* **What this task involves**
According to the passage on an editorial turnaround, how many people are on the new editor's staff, and what positions do they hold?

──────── Passage provided

An Editorial Turnaround with Limited Resources

Posted on Thursday, May 30, 2013 at 9:29 AM

A reader's question: How can I work an editorial miracle?

By William Dunkerley

Q. I just took over the editorship of a business magazine in a specialized import/export field. It has been published for 25 years. The publisher is concerned that the book is losing ground to a competitor. He wants me to work a miracle.

The first thing I did was sit down and read all the editorial content from the past year. What I saw was so upsetting that I couldn't keep my mascara from running. What had I gotten myself into, I wondered. The copy was dull and hard to understand. The competing magazine, on the other hand, had articles that were crisp, inviting, and interesting.

My staff consists of five people: four editors and an editorial assistant. The editors all have a background in the import/export business. My predecessor, the founding editor, had a similar background. They all learned editing and writing on the job.

So far, my impression is that the present staff is very dedicated and technically astute. They believe they are doing a good job and are at a loss to explain why the competition is outpacing them.

The publisher doesn't want me to undertake a staff shakeup and is not offering much of a budget increase for me to turn things around. Help! What should I do? And how can I do it?

────────────────
──────── Data records

Al 8.488 4.274 15.025
Al 2.113 6.322 14.967
Al 6.206 6.374 15.032
Al 8.484 8.375 15.037
Al 10.516 10.649 15.031
Al 0.092 12.695 15.01
Al 4.204 12.677 14.992
Al 6.469 10.65 15.062
C 3.746 0.044 17.013
C 0.722 0.067 16.994
H 6.209 0.945 17.009
H 10.985 0.94 17.004
C 8.709 4.711 17.049
H 4.853 5.4 17.025
C 5.428 6.344 16.988
C 2.379 6.355 17.002
C 8.745 7.766 17.009
C 7.065 11.121 17.018
C 10.12 11.09 17.042
H 1.279 11.82 17.118
H 2.87 5.399 17.243
C 9.954 6.923 17.22
H 7.836 7.199 17.242
H 11.267 8.645 17.215
H 3.187 11.806 17.174
C 7.911 12.339 17.164
C 9.302 12.312 17.211
C 2.95 1.24 17.326
C 1.562 1.262 17.285
H 12.529 2.511 17.254
H 4.668 2.557 17.264
H 7.777 5.222 17.32
C 9.912 5.534 17.28
C 4.581 7.529 17.325
H 11.019 3.71 17.435
H 12.076 5.141 17.407
C 3.193 7.523 17.355
H 1.43 8.771 17.371
H 7.606 10.236 17.376
H 9.602 10.207 17.435
H 7.685 1.825 17.451
H 9.505 1.78 17.533
H 1.397 6.387 17.499
H 4.65 0.004 17.633
C 10.07 0.846 17.61
C 7.148 0.878 17.58
H 8.772 3.775 17.626
H 12.111 7.128 17.616
H 6.342 8.735 17.586
H 6.16 11.236 17.632
H 11.085 11.193 17.561
H 12.582 0.033 17.705
C 11.166 7.674 17.727
H 8.779 8.618 17.705
C 0.771 2.428 17.815
H 1.281 3.399 17.757
C 11.107 4.754 17.758
H 6.215 6.252 17.756
H 2.913 9.666 17.776
C 3.751 2.404 17.857
H 3.207 3.355 17.884
C 2.406 8.698 17.881
C 5.346 8.624 18.023
H 4.854 9.602 18.002
H 6.857 0.797 18.644
H 10.409 0.745 18.659
H 11.036 7.899 18.802
H 4.078 2.178 18.888
H 0.498 2.251 18.873
H 11.139 4.751 18.864
H 2.192 8.55 18.956
H 5.49 8.345 19.084

A slab (Al72C24H40Ru54), relaxed in rev-vdW-DF2 with the first 72 atoms held:
190
Lattice="12.6974 0 0 0 12.6974 0 0 0 27.5" pbc="T T F"
Al 0 0 6
Al 4.233 0 6
Al 8.465 0 6
Al 2.116 2.116 6
Al 6.349 2.116 6
Al 10.581 2.116 6
Al 0 4.233 6
Al 4.233 4.233 6
Al 8.465 4.233 6
Al 2.116 6.349 6
Al 6.349 6.349 6
Al 10.581 6.349 6
Al 0 8.465 6
Al 4.233 8.465 6
Al 8.465 8.465 6
Al 2.116 10.581 6
Al 6.349 10.581 6
Al 10.581 10.581 6
Ru 2.116 0 7.496
Ru 6.349 0 7.496
Ru 10.581 0 7.496
Ru 0 2.116 7.496
Ru 4.233 2.116 7.496
Ru 8.465 2.116 7.496
Ru 2.116 4.233 7.496
Ru 6.349 4.233 7.496
Ru 10.581 4.233 7.496
Ru 0 6.349 7.496
Ru 4.233 6.349 7.496
Ru 8.465 6.349 7.496
Ru 2.116 8.465 7.496
Ru 6.349 8.465 7.496
Ru 10.581 8.465 7.496
Ru 0 10.581 7.496
Ru 4.233 10.581 7.496
Ru 8.465 10.581 7.496
Al 0 0 8.993
Al 4.233 0 8.993
Al 8.465 0 8.993
Al 2.116 2.116 8.993
Al 6.349 2.116 8.993
Al 10.581 2.116 8.993
Al 0 4.233 8.993
Al 4.233 4.233 8.993
Al 8.465 4.233 8.993
Al 2.116 6.349 8.993
Al 6.349 6.349 8.993
Al 10.581 6.349 8.993
Al 0 8.465 8.993
Al 4.233 8.465 8.993
Al 8.465 8.465 8.993
Al 2.116 10.581 8.993
Al 6.349 10.581 8.993
Al 10.581 10.581 8.993
Ru 2.116 0 10.489
Ru 6.349 0 10.489
Ru 10.581 0 10.489
Ru 0 2.116 10.489
Ru 4.233 2.116 10.489
Ru 8.465 2.116 10.489
Ru 2.116 4.233 10.489
Ru 6.349 4.233 10.489
Ru 10.581 4.233 10.489
Ru 0 6.349 10.489
Ru 4.233 6.349 10.489
Ru 8.465 6.349 10.489
Ru 2.116 8.465 10.489
Ru 6.349 8.465 10.489
Ru 10.581 8.465 10.489
Ru 0 10.581 10.489
Ru 4.233 10.581 10.489
Ru 8.465 10.581 10.489
Al 4.248 0.001 11.961
Al 2.118 2.132 11.971
Al 6.341 2.12 11.972
Al 10.571 2.111 11.953
Al 0.02 4.238 11.961
Al 4.243 4.228 11.978
Al 8.449 4.22 11.978
Al 2.099 6.349 11.994
Al 6.333 6.348 11.963
Al 10.591 6.352 11.958
Al 0.005 8.463 11.96
Al 4.235 8.465 11.969
Al 8.464 8.479 11.974
Al 2.131 10.569 11.981
Al 6.346 10.579 11.975
Al 10.565 10.583 11.967
Al 8.483 12.694 11.994
Al 12.688 12.693 11.958
Ru 2.121 0 13.463
Ru 0.021 2.097 13.477
Ru 4.188 2.149 13.521
Ru 8.453 2.132 13.535
Ru 10.567 4.251 13.476
Ru 0.004 6.349 13.527
Ru 4.19 6.315 13.49
Ru 8.46 6.34 13.463
Ru 10.551 8.446 13.497
Ru 2.127 8.481 13.542
Ru 6.385 8.5 13.516
Ru 0.021 10.599 13.495
Ru 4.241 10.581 13.54
Ru 6.391 12.668 13.485
Ru 10.579 12.694 13.526
Ru 2.159 4.225 13.564
Ru 6.35 4.231 13.555
Ru 8.423 10.57 13.573
Al 4.269 0.027 14.729
Al 10.596 2.134 14.718
Al 0.006 4.215 14.722
Al 6.31 6.375 14.733
Al 12.681 8.483 14.73
Al 10.576 10.563 14.735
Al 6.315 2.077 14.765
Al 4.266 8.429 14.76
Al 10.561 6.341 14.868
Al 0.021 12.694 14.867
Al 8.469 0.022 15.016
Al 2.079 2.059 15.008
Al 8.489 4.274 15
Al 2.114 6.367 15.021
Al 8.47 8.394 15.004
Al 2.122 10.63 14.989
Al 4.256 4.24 15.073
Al 6.324 10.602 15.074
C 1.812 1.558 16.995
C 8.845 4.701 16.979
C 8.544 7.761 16.992
C 1.977 11.184 16.976
C 8.443 0.115 17.051
C 4.074 4.25 17.124
C 2.154 6.426 17.061
H 7.645 7.136 17.111
C 6.503 10.658 17.13
H 2.887 11.774 17.141
C 0.662 0.643 17.236
H 11.916 2.242 17.183
H 11.476 4.126 17.158
C 9.963 5.66 17.218
H 9.118 0.941 17.331
H 2.772 1.115 17.314
H 3.022 3.958 17.271
C 9.798 7.041 17.269
H 7.558 10.37 17.267
C 0.75 11.952 17.254
H 7.898 5.106 17.36
H 1.684 5.471 17.368
H 1.478 7.245 17.366
H 12.432 10.078 17.395
H 8.919 11.864 17.376
H 4.702 3.439 17.525
H 9.052 3.758 17.514
H 11.906 7.659 17.484
H 10.698 8.969 17.501
H 5.878 9.851 17.546
H 11.307 11.456 17.495
H 1.665 2.483 17.577
H 3.503 8.752 17.618
H 2.014 10.285 17.611
C 7.115 0.3 17.689
H 7.185 2.46 17.692
C 11.23 5.03 17.741
H 12.109 5.685 17.734
C 3.489 6.596 17.69
H 8.45 8.636 17.653
H 11.223 0.713 17.776
C 12.127 1.331 17.768
C 4.377 5.553 17.762
C 10.889 7.933 17.807
C 12.314 11.103 17.769
C 6.215 11.965 17.767
C 3.745 7.936 18.324
C 6.888 1.629 18.358
H 6.314 4.812 18.363
H 4.32 11.203 18.485
H 4.425 0.278 18.565
C 5.605 5.604 18.636
H 6.14 6.564 18.62
H 5.848 1.798 18.664
H 4.78 8.079 18.656
C 5.002 12.044 18.664
H 12.316 1.669 18.804
H 11.069 4.688 18.781
H 10.883 7.909 18.912
H 12.352 11.053 18.873
H 3.084 8.093 19.198
H 7.524 1.73 19.259
H 5.323 5.412 19.688
H 5.312 11.977 19.723

A slab (Al72C24H40Ru54), relaxed in rev-vdW-DF2 with the first 72 atoms held:
190
Lattice="12.6974 0 0 0 12.6974 0 0 0 27.5" pbc="T T F"
Al 0 0 6
Al 4.233 0 6
Al 8.465 0 6
Al 2.116 2.116 6
Al 6.349 2.116 6
Al 10.581 2.116 6
Al 0 4.233 6
Al 4.233 4.233 6
Al 8.465 4.233 6
Al 2.116 6.349 6
Al 6.349 6.349 6
Al 10.581 6.349 6
Al 0 8.465 6
Al 4.233 8.465 6
Al 8.465 8.465 6
Al 2.116 10.581 6
Al 6.349 10.581 6
Al 10.581 10.581 6
Ru 2.116 0 7.496
Ru 6.349 0 7.496
Ru 10.581 0 7.496
Ru 0 2.116 7.496
Ru 4.233 2.116 7.496
Ru 8.465 2.116 7.496
Ru 2.116 4.233 7.496
Ru 6.349 4.233 7.496
Ru 10.581 4.233 7.496
Ru 0 6.349 7.496
Ru 4.233 6.349 7.496
Ru 8.465 6.349 7.496
Ru 2.116 8.465 7.496
Ru 6.349 8.465 7.496
Ru 10.581 8.465 7.496
Ru 0 10.581 7.496
Ru 4.233 10.581 7.496
Ru 8.465 10.581 7.496
Al 0 0 8.993
Al 4.233 0 8.993
Al 8.465 0 8.993
Al 2.116 2.116 8.993
Al 6.349 2.116 8.993
Al 10.581 2.116 8.993
Al 0 4.233 8.993
Al 4.233 4.233 8.993
Al 8.465 4.233 8.993
Al 2.116 6.349 8.993
Al 6.349 6.349 8.993
Al 10.581 6.349 8.993
Al 0 8.465 8.993
Al 4.233 8.465 8.993
Al 8.465 8.465 8.993
Al 2.116 10.581 8.993
Al 6.349 10.581 8.993
Al 10.581 10.581 8.993
Ru 2.116 0 10.489
Ru 6.349 0 10.489
Ru 10.581 0 10.489
Ru 0 2.116 10.489
Ru 4.233 2.116 10.489
Ru 8.465 2.116 10.489
Ru 2.116 4.233 10.489
Ru 6.349 4.233 10.489
Ru 10.581 4.233 10.489
Ru 0 6.349 10.489
Ru 4.233 6.349 10.489
Ru 8.465 6.349 10.489
Ru 2.116 8.465 10.489
Ru 6.349 8.465 10.489
Ru 10.581 8.465 10.489
Ru 0 10.581 10.489
Ru 4.233 10.581 10.489
Ru 8.465 10.581 10.489
Al 4.247 0.002 11.961
Al 2.118 2.132 11.971
Al 6.341 2.12 11.972
Al 10.571 2.111 11.953
Al 0.02 4.238 11.961
Al 4.243 4.229 11.978
Al 8.449 4.22 11.978
Al 2.099 6.35 11.994
Al 6.333 6.348 11.963
Al 10.591 6.352 11.958
Al 0.005 8.463 11.959
Al 4.235 8.465 11.97
Al 8.463 8.479 11.974
Al 2.131 10.57 11.981
Al 6.345 10.579 11.975
Al 10.565 10.582 11.967
Al 8.483 12.694 11.994
Al 12.688 12.693 11.958
Ru 2.12 0.001 13.463
Ru 0.022 2.097 13.477
Ru 8.453 2.133 13.535
Ru 4.189 2.151 13.521
Ru 10.567 4.251 13.475
Ru 0.003 6.349 13.526
Ru 4.19 6.316 13.489
Ru 8.46 6.341 13.463
Ru 10.551 8.446 13.497
Ru 2.127 8.482 13.542
Ru 6.384 8.501 13.516
Ru 0.021 10.599 13.494
Ru 4.24 10.581 13.541
Ru 6.391 12.668 13.485
Ru 10.579 12.694 13.526
Ru 2.159 4.225 13.565
Ru 6.351 4.231 13.555
Ru 8.422 10.57 13.573
Al 4.269 0.028 14.729
Al 10.596 2.135 14.717
Al 0.006 4.215 14.722
Al 6.311 6.375 14.732
Al 12.681 8.483 14.729
Al 10.576 10.564 14.735
Al 6.316 2.077 14.766
Al 4.265 8.429 14.761
Al 10.561 6.341 14.868
Al 0.02 12.695 14.867
Al 8.47 0.022 15.015
Al 2.081 2.06 15.007
Al 8.491 4.275 15.001
Al 2.113 6.368 15.021
Al 8.468 8.395 15.003
Al 2.12 10.631 14.991
Al 4.257 4.242 15.074
Al 6.323 10.604 15.075
C 8.447 0.112 17.05
C 1.821 1.559 16.996
C 8.858 4.702 16.978
C 8.536 7.76 16.993
C 1.963 11.183 16.977
C 4.082 4.259 17.125
C 2.151 6.425 17.06
H 7.641 7.127 17.104
C 6.493 10.668 17.131
C 0.666 0.653 17.239
H 11.933 2.263 17.179
H 11.497 4.15 17.16
C 9.97 5.671 17.214
H 2.877 11.764 17.151
H 9.129 0.932 17.331
H 2.779 1.107 17.306
H 3.032 3.961 17.277
C 9.793 7.05 17.272
H 7.545 10.371 17.275
C 0.741 11.961 17.25
H 7.911 5.097 17.37
H 1.687 5.466 17.367
H 1.47 7.239 17.366
H 12.394 10.102 17.362
H 8.916 11.856 17.374
H 4.718 3.454 17.526
H 9.077 3.76 17.508
H 11.893 7.697 17.468
H 10.667 8.987 17.541
H 5.86 9.868 17.547
H 11.293 11.493 17.509
H 1.685 2.483 17.581
H 3.485 8.76 17.616
H 1.988 10.282 17.611
C 7.121 0.307 17.687
H 7.208 2.466 17.69
C 11.242 5.052 17.74
H 12.115 5.716 17.733
C 3.485 6.603 17.688
H 8.431 8.634 17.653
H 11.227 0.743 17.779
C 12.137 1.354 17.768
C 4.379 5.565 17.761
C 10.878 7.946 17.815
C 12.297 11.119 17.761
C 6.213 11.979 17.766
C 3.733 7.945 18.322
C 6.904 1.638 18.355
H 6.323 4.839 18.359
H 4.316 11.229 18.491
H 4.426 0.305 18.553
C 5.607 5.624 18.634
H 6.134 6.589 18.62
H 5.865 1.815 18.66
H 4.768 8.095 18.653
C 5 12.069 18.661
H 12.329 1.695 18.802
H 11.082 4.711 18.78
H 10.893 7.893 18.919
H 12.351 11.042 18.863
H 3.071 8.098 19.196
H 7.539 1.733 19.257
H 5.327 5.427 19.686
H 5.309 12.013 19.722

────────────────

* **Solution for this problem**
Five people: four editors and an editorial assistant.